• **TASK GOAL**:
Could you return the listing below exactly, with every line intact?

*** Opening of DATA ***

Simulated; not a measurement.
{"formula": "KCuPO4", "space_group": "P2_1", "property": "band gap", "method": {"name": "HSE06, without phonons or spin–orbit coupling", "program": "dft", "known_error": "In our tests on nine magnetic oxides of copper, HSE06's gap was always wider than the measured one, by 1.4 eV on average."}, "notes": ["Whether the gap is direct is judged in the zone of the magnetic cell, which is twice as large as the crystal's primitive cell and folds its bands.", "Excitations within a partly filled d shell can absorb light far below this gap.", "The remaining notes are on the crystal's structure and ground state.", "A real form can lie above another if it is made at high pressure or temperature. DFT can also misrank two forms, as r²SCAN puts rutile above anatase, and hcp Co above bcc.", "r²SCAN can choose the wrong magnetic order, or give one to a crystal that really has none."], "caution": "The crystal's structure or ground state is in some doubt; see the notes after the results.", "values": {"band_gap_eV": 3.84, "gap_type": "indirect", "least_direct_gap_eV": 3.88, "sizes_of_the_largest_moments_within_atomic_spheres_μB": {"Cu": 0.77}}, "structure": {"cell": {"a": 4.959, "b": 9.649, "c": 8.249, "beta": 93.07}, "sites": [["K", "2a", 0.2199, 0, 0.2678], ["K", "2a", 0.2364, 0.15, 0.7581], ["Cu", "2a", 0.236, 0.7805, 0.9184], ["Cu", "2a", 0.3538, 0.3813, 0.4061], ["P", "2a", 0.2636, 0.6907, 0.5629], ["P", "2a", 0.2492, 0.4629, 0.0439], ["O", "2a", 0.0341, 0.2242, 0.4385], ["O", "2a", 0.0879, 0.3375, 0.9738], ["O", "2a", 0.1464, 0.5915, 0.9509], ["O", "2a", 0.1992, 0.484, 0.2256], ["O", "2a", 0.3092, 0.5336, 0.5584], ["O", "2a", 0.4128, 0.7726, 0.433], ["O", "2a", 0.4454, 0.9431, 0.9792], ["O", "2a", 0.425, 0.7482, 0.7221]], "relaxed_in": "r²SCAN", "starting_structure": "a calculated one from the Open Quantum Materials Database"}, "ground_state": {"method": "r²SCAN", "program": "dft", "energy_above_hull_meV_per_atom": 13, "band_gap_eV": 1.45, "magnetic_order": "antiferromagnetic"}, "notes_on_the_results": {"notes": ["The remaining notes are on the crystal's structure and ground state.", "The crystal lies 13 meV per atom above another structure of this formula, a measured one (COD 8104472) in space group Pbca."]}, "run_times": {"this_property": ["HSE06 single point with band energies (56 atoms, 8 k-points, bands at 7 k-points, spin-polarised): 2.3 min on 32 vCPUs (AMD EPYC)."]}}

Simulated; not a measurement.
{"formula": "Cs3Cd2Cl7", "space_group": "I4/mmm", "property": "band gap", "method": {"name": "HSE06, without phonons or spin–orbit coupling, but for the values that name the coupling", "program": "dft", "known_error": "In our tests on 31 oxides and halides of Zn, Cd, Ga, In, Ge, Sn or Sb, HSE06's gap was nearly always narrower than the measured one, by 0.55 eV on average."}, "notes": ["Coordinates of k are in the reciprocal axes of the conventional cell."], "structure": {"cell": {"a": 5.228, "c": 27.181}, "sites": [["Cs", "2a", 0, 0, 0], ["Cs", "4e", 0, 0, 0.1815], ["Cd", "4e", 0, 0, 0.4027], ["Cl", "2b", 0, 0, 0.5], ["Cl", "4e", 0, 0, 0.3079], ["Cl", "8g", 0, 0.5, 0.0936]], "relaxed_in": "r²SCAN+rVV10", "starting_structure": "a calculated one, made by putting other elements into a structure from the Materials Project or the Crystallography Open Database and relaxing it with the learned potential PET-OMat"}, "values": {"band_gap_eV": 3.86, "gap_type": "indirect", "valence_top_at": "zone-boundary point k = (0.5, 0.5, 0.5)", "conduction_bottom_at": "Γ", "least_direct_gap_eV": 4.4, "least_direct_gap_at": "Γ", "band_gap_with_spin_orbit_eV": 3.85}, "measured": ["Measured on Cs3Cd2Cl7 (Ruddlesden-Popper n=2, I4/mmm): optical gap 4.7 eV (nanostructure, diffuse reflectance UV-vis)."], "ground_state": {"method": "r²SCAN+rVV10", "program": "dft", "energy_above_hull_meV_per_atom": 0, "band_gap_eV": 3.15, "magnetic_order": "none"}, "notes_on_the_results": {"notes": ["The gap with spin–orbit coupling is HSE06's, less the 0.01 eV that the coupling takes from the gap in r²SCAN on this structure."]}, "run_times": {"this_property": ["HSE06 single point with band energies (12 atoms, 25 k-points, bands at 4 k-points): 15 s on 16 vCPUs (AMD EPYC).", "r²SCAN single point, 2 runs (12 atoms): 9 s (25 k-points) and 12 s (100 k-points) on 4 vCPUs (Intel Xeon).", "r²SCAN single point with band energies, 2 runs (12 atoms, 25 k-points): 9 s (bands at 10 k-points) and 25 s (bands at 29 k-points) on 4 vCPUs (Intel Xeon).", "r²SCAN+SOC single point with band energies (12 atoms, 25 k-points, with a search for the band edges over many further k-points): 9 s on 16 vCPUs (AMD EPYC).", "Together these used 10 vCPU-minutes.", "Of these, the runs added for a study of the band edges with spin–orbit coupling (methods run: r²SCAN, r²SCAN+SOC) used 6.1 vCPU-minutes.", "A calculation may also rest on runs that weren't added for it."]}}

*** Close of DATA ***

• **FINISHED TASK**:
Simulated; not a measurement.
{"formula": "KCuPO4", "space_group": "P2_1", "property": "band gap", "method": {"name": "HSE06, without phonons or spin–orbit coupling", "program": "dft", "known_error": "In our tests on nine magnetic oxides of copper, HSE06's gap was always wider than the measured one, by 1.4 eV on average."}, "notes": ["Whether the gap is direct is judged in the zone of the magnetic cell, which is twice as large as the crystal's primitive cell and folds its bands.", "Excitations within a partly filled d shell can absorb light far below this gap.", "The remaining notes are on the crystal's structure and ground state.", "A real form can lie above another if it is made at high pressure or temperature. DFT can also misrank two forms, as r²SCAN puts rutile above anatase, and hcp Co above bcc.", "r²SCAN can choose the wrong magnetic order, or give one to a crystal that really has none."], "caution": "The crystal's structure or ground state is in some doubt; see the notes after the results.", "values": {"band_gap_eV": 3.84, "gap_type": "indirect", "least_direct_gap_eV": 3.88, "sizes_of_the_largest_moments_within_atomic_spheres_μB": {"Cu": 0.77}}, "structure": {"cell": {"a": 4.959, "b": 9.649, "c": 8.249, "beta": 93.07}, "sites": [["K", "2a", 0.2199, 0, 0.2678], ["K", "2a", 0.2364, 0.15, 0.7581], ["Cu", "2a", 0.236, 0.7805, 0.9184], ["Cu", "2a", 0.3538, 0.3813, 0.4061], ["P", "2a", 0.2636, 0.6907, 0.5629], ["P", "2a", 0.2492, 0.4629, 0.0439], ["O", "2a", 0.0341, 0.2242, 0.4385], ["O", "2a", 0.0879, 0.3375, 0.9738], ["O", "2a", 0.1464, 0.5915, 0.9509], ["O", "2a", 0.1992, 0.484, 0.2256], ["O", "2a", 0.3092, 0.5336, 0.5584], ["O", "2a", 0.4128, 0.7726, 0.433], ["O", "2a", 0.4454, 0.9431, 0.9792], ["O", "2a", 0.425, 0.7482, 0.7221]], "relaxed_in": "r²SCAN", "starting_structure": "a calculated one from the Open Quantum Materials Database"}, "ground_state": {"method": "r²SCAN", "program": "dft", "energy_above_hull_meV_per_atom": 13, "band_gap_eV": 1.45, "magnetic_order": "antiferromagnetic"}, "notes_on_the_results": {"notes": ["The remaining notes are on the crystal's structure and ground state.", "The crystal lies 13 meV per atom above another structure of this formula, a measured one (COD 8104472) in space group Pbca."]}, "run_times": {"this_property": ["HSE06 single point with band energies (56 atoms, 8 k-points, bands at 7 k-points, spin-polarised): 2.3 min on 32 vCPUs (AMD EPYC)."]}}

Simulated; not a measurement.
{"formula": "Cs3Cd2Cl7", "space_group": "I4/mmm", "property": "band gap", "method": {"name": "HSE06, without phonons or spin–orbit coupling, but for the values that name the coupling", "program": "dft", "known_error": "In our tests on 31 oxides and halides of Zn, Cd, Ga, In, Ge, Sn or Sb, HSE06's gap was nearly always narrower than the measured one, by 0.55 eV on average."}, "notes": ["Coordinates of k are in the reciprocal axes of the conventional cell."], "structure": {"cell": {"a": 5.228, "c": 27.181}, "sites": [["Cs", "2a", 0, 0, 0], ["Cs", "4e", 0, 0, 0.1815], ["Cd", "4e", 0, 0, 0.4027], ["Cl", "2b", 0, 0, 0.5], ["Cl", "4e", 0, 0, 0.3079], ["Cl", "8g", 0, 0.5, 0.0936]], "relaxed_in": "r²SCAN+rVV10", "starting_structure": "a calculated one, made by putting other elements into a structure from the Materials Project or the Crystallography Open Database and relaxing it with the learned potential PET-OMat"}, "values": {"band_gap_eV": 3.86, "gap_type": "indirect", "valence_top_at": "zone-boundary point k = (0.5, 0.5, 0.5)", "conduction_bottom_at": "Γ", "least_direct_gap_eV": 4.4, "least_direct_gap_at": "Γ", "band_gap_with_spin_orbit_eV": 3.85}, "measured": ["Measured on Cs3Cd2Cl7 (Ruddlesden-Popper n=2, I4/mmm): optical gap 4.7 eV (nanostructure, diffuse reflectance UV-vis)."], "ground_state": {"method": "r²SCAN+rVV10", "program": "dft", "energy_above_hull_meV_per_atom": 0, "band_gap_eV": 3.15, "magnetic_order": "none"}, "notes_on_the_results": {"notes": ["The gap with spin–orbit coupling is HSE06's, less the 0.01 eV that the coupling takes from the gap in r²SCAN on this structure."]}, "run_times": {"this_property": ["HSE06 single point with band energies (12 atoms, 25 k-points, bands at 4 k-points): 15 s on 16 vCPUs (AMD EPYC).", "r²SCAN single point, 2 runs (12 atoms): 9 s (25 k-points) and 12 s (100 k-points) on 4 vCPUs (Intel Xeon).", "r²SCAN single point with band energies, 2 runs (12 atoms, 25 k-points): 9 s (bands at 10 k-points) and 25 s (bands at 29 k-points) on 4 vCPUs (Intel Xeon).", "r²SCAN+SOC single point with band energies (12 atoms, 25 k-points, with a search for the band edges over many further k-points): 9 s on 16 vCPUs (AMD EPYC).", "Together these used 10 vCPU-minutes.", "Of these, the runs added for a study of the band edges with spin–orbit coupling (methods run: r²SCAN, r²SCAN+SOC) used 6.1 vCPU-minutes.", "A calculation may also rest on runs that weren't added for it."]}}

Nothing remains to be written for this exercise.